The NO thank yous are for people (those that actually know me a tad better) who think I am actually on a diet. Or those go about saying (why) YOU'RE SO THIN (minus the congratulatory tone), and those who think I should stop exercising/eating so little/whatever.
First off, I don't think some people can relate to me. Not when their heaviest weight was.... okay let's not go there. One thing that i really must bring forth is, I'm really happy I met koibito. You wanna know the real answer? The REAL answer is. i've actually been (gradually) shedding weight since July of 2009. I realised that when I was tryin on an old pair of shorts ( my sister's) that i could NEVER fit in, and....... it did fit! :')
The answer isn't that I diet or any of that shit, it's just that i gradually changed my lifestyle! I moved to my cousin's place in August of 2009 as my house was being reconstructed, and I'm proud to say that since I've been here, I've only cooked mee goreng in the midst of the night less than 5 times! lolololol
And I'm also proud to say since February this year, sometimes i go jogging with Koibito. This is a hugeeee leap for me, considering I NEVER jogged. Although we only go once a week, or maybe a fortnight :( but hey, at least I try. If it was the old me, I can't even last 3 minutes on the threadmill. Now, i can go for 25 minutes (on a good stamina day) :')

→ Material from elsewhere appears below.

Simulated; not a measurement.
{"formula": "C4H9Br2NO2Pb2", "space_group": "P-1", "property": "Bader charges", "method": {"name": "r²SCAN+rVV10, with Bader's analysis of the density", "program": "our DFT code", "known_error": "In our tests on over 100 crystals, our DFT code's and VASP's mean charges of an element differed by 0.01 e in the median, and by about 0.3 e at most, in perchlorates, where our DFT code's match a calculation with all the electrons."}, "notes": ["Sites are numbered by element in the order of the structure's list, and are given only where an element's atoms differ by 0.05 e or more.", "A Bader charge is not an oxidation state: in a salt it's usually smaller, and in an alloy it also counts how the atoms share the space.", "Our own script averages the atoms' charges, and gives any maximum of the density on a bond between two like atoms of a non-metal or metalloid to those atoms.", "The values leave out spin–orbit coupling.", "The remaining notes are on the crystal's structure and ground state.", "The gap in r²SCAN+rVV10 is typically 20 to 30% too narrow, by our tests.", "With spin–orbit coupling a gap in r²SCAN+rVV10 is usually too narrow, so it needn't be nearer the real one than the gap without."], "caution": "The crystal's structure or ground state is in some doubt; see the notes after the results.", "values": {"mean_charges_e": {"N": -1.14, "H": 0.07, "Pb": 1.31, "C": 0.42, "O": -1.2, "Br": -0.68}, "charges_of_unlike_sites_e": {"H1": 0.0, "H2": 0.05, "H3": 0.01, "H4": 0.03, "H5": 0.0, "H6": 0.0, "H7": 0.02, "H8": 0.03, "H9": 0.42, "H10": 0.05, "H11": 0.03, "H12": 0.04, "H13": 0.0, "H14": 0.42, "H15": 0.0, "H16": 0.03, "H17": 0.05, "H18": 0.03, "C1": 0.53, "C2": 0.52, "C3": 0.31, "C4": 0.31, "C5": 0.5, "C6": 0.32, "C7": 0.33, "C8": 0.54}, "mean_basin_volumes_Å3": {"N": 10.9, "H": 6.2, "Pb": 25.9, "C": 7.5, "O": 13.0, "Br": 40.3}}, "structure": {"cell": {"a": 9.224, "b": 9.307, "c": 12.993, "alpha": 87.01, "beta": 69.67, "gamma": 81.32}, "sites": [["N", "2i", 0.2133, 0.1693, 0.3948], ["N", "2i", 0.2674, 0.7185, 0.0444], ["H", "2i", 0.0074, 0.6108, 0.0222], ["H", "2i", 0.0365, 0.1092, 0.3496], ["H", "2i", 0.0498, 0.6627, 0.7186], ["H", "2i", 0.0579, 0.444, 0.8393], ["H", "2i", 0.1095, 0.4169, 0.2863], ["H", "2i", 0.0954, 0.7423, 0.8991], ["H", "2i", 0.1706, 0.6133, 0.1905], ["H", "2i", 0.1948, 0.1617, 0.2374], ["H", "2i", 0.2161, 0.0659, 0.4242], ["H", "2i", 0.2302, 0.4974, 0.074], ["H", "2i", 0.2534, 0.7923, 0.7878], ["H", "2i", 0.3407, 0.5939, 0.8979], ["H", "2i", 0.3444, 0.3988, 0.2567], ["H", "2i", 0.3632, 0.7167, 0.0668], ["H", "2i", 0.4317, 0.1407, 0.266], ["H", "2i", 0.4287, 0.7523, 0.8919], ["H", "2i", 0.4368, 0.1566, 0.4004], ["H", "2i", 0.5043, 0.3773, 0.303], ["Pb", "2i", 0.0939, 0.3299, 0.5565], ["Pb", "2i", 0.1001, 0.9551, 0.1089], ["Pb", "2i", 0.3153, 0.1249, 0.8059], ["Pb", "2i", 0.3203, 0.6517, 0.4885], ["C", "2i", 0.0091, 0.633, 0.1038], ["C", "2i", 0.0302, 0.3385, 0.3274], ["C", "2i", 0.12, 0.1869, 0.3226], ["C", "2i", 0.1746, 0.6065, 0.1058], ["C", "2i", 0.2015, 0.7939, 0.8778], ["C", "2i", 0.3184, 0.7078, 0.9242], ["C", "2i", 0.3747, 0.1988, 0.3446], ["C", "2i", 0.3821, 0.3604, 0.3262], ["O", "2i", 0.0543, 0.616, 0.5628], ["O", "2i", 0.0589, 0.2224, 0.8649], ["O", "2i", 0.1607, 0.9399, 0.9164], ["O", "2i", 0.2885, 0.4386, 0.4221], ["Br", "2i", 0.2369, 0.992, 0.6213], ["Br", "2i", 0.2615, 0.8121, 0.3085], ["Br", "2i", 0.3398, 0.2155, 0.009], ["Br", "2i", 0.3368, 0.4176, 0.6786]], "relaxed_in": "r²SCAN+rVV10", "starting_structure": "a measured one from the Crystallography Open Database"}, "ground_state": {"method": "r²SCAN+rVV10", "program": "our DFT code", "energy_above_hull_meV_per_atom": 130, "magnetic_order": "none"}, "notes_on_the_results": {"notes": ["The remaining notes are on the crystal's structure and ground state.", "The ground state's band edges weren't searched for again with spin–orbit coupling, so its gap with that may be too wide."]}, "run_times": {"this_property": ["Our DFT code, r²SCAN+rVV10 single point with Bader charges (80 atoms, 48 k-points): 97 s on 16 vCPUs (AMD EPYC)."]}}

And sometimes when i want to pig out unnecessarily, Koibito gently reminds me, and though i don't succumb to this advice all the time, I listen around half the time. And my whole point is the Graduality of the little changes you make OVER TIME!
I think the person who truly understands my diet (or the lack of it) besides Koibito is Mam. I almost always eat with her in uni and do I ever eat like a sissy diet girl? NO! I get ......... when those, especially my close ones think that I do. I mean, do you know how many YEARS I have never worn a short skirt or pants to outings just because my legs are TOO fat? Do you know how it feels when you can't really find clothes during Chinese New Year and have to resort to clothes that you didn't really like but they fit better than those that were on the mannequin? *sob Sometimes, i think people should start being more empathetic.:<
And just like I said, it was a gradual loss (over 11 months!!!!!111). It's just that no one really paid attention. I didn't just wake up one day and lost 4.5 Kilos. And YES, it's ONLY that much.
See, i knew this post would sound weird.:/ I've been in my worst state, that's why I never ever want my friends to be where I was. That's why you never see me encouraging someone to eat when i know they've already eaten or it's near bedtime.
Like I said, I only listen half the time to koibito, but does that stop him from advising me? A lifestyle, is a very elusive thing to grasp. You don't just understand your body overnight. It takes time, and gradualness. That's why you don't see me looking fab like Megan Fox or whatever. And my legs are still pudgy, just that they AREN'T AS pudgy. And I'm happy.
Okay, coming to the end of post, I really hope people could understand ~~
P/S: This is totally irrelevant but i just saw this quote
"The True Measure of a man is how he treats someone who can do him absolutely no good."